Dear Carolyn » I have a friend who I worry is drifting toward an affair. She's very flirty with a co-worker and talks about him in a crush-y way, while she and her husband seem to be going through a rough patch. I've tried to be there for her, both to talk and to go out and have fun. Is that enough? I am not married, so I feel underqualified to speak up. Plus, no one can know what it's like inside someone else's marriage and/or head, right? I can see how a lighthearted, quasi-platonic workplace flirtation could be an excellent escape from what seems like a very grown-up, dreary life.
There's no upside to raising the subject (she'd either be rightfully offended if I'm wrong, or defensive if I'm right), but it's hard to watch someone you love edge closer to a baaaaad decision.
Maryland
Dear Maryland » It's also hard to watch someone presume bad behavior, as if there's no real alternative.

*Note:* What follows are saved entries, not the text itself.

These calculated values have been blurred a little, so none is exact

Calculations on P_Si–V_Si in hafnon (HfSiO4) with approximate HSE06 (remark: P_Si–v_Si(-3) may not be converged; P_Si–v_Si can rearrange into a lower defect; v_Si(-4) may not be converged; v_Si can rearrange into a lower defect) yield a complex binding energy (P_Si^+ + V_Si^4- → (P_Si-V_Si)^3-, positive means attraction) of 0.59 eV.

Calculations on N migration by the vacancy mechanism in InP (F-43m) (zinc-blende, on P's site, paired with a vacancy of P, charge -1) with approximate r2SCAN yield a migration barrier for 3D diffusion of 2.21 eV.

Calculations on Sc on Hf's site next to Ti on Hf's site in HfO2 (Pca21) with approximate HSE06 yield a complex binding energy (Sc_Hf^- + Ti_Hf^0 → (Sc_Hf-Ti_Hf)^-, positive means attraction) of -0.01 eV.

Calculations on Zn_In–Zn_In in c-In2O3 with approximate HSE06 yield a complex binding energy (Zn_In^- + Zn_In^- → (Zn_In-Zn_In)^2-, positive means attraction) of -0.27 eV.

Calculations on S on O's site next to Zr on Si's site in alpha-quartz SiO2 (P3221) with approximate HSE06 (remark: some electrons of S_O–Zr_Si(-2) may be the host's own) yield a (-/2-) level relative to the valence band maximum of 7.26 eV.

With approximate HSE06, we obtain for Hf_Zr–Nb_Zr in monoclinic ZrO2 a complex binding energy (Fermi level at the host's own trapped hole's level, positive means attraction) of -0.04 eV.

Calculations on vacancy-mediated F diffusion on the O sublattice in rutile GeO2 (q = +3) with approximate r2SCAN (remark: The guest and the vacancy have formal charges of one sign, so they may repel, and be kept together only by the definition) yield an E_mig along [0 0 1] of 1.73 eV.

Calculations on Cl_S–W_Mo in 2H-MoS2 (P63/mmc) with approximate HSE06 yield a complex binding energy (Cl_S^+ + W_Mo^0 → (Cl_S-W_Mo)^+, positive means attraction) of -0.47 eV.

Calculations on F_O–Hf_Al in α-Al2O3 (R-3c) with approximate HSE06 yield a complex binding energy (p-type limit, E_F = E_v, positive means attraction) of -0.37 eV.

With approximate HSE06, we obtain for a vacancy of O next to a vacancy of O in MgO (Fm-3m) a complex binding energy (V_O^2+ + V_O^2+ → (V_O-V_O)^4+, positive means attraction) of -1.22 eV.

With approximate HSE06, we obtain for Na on Ca's site next to Na on Ca's site in CaF2 (Fm-3m) a complex binding energy (Na_Ca^- + Na_Ca^0 → (Na_Ca-Na_Ca)^-, positive means attraction) of 0.52 eV.

With approximate HSE06, we obtain for Al_Ga–H_i in InGaZnO4 (P2/m) (ordered alloy) a complex binding energy (n-type limit, E_F = E_c, positive means attraction) of 0.07 eV.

I don't mean her flirtation, but your casual presumption that of course she'd be offended or defensive if you raised the subject.
Consider that she might appreciate knowing how things appear, even if you're wrong, if only so she can check herself to keep her husband from getting the same mistaken impression. If you're right, then she might be grateful you snapped her out of denial.
This isn't to argue that you must speak up. There's also an excellent reason not to: because she's an adult and this is her baaaaad decision to make.
Speaking of adulthood -- "a very grown-up, dreary life"? Is that your take, or hers? The pretext of your letter is to navigate the line between helping and meddling, but if you squint you can make out another line running through your question, between childhood and adulthood. Hers, yours, maybe both?
Just as stressful times don't always make for a dreary life, and crushes don't always become bad decisions, and raising a delicate issue isn't always apocalyptic, friendship doesn't always mean you have to do something. People, loves, lives are elastic and complex. Sometimes the most helpful friend is simply one who gets it.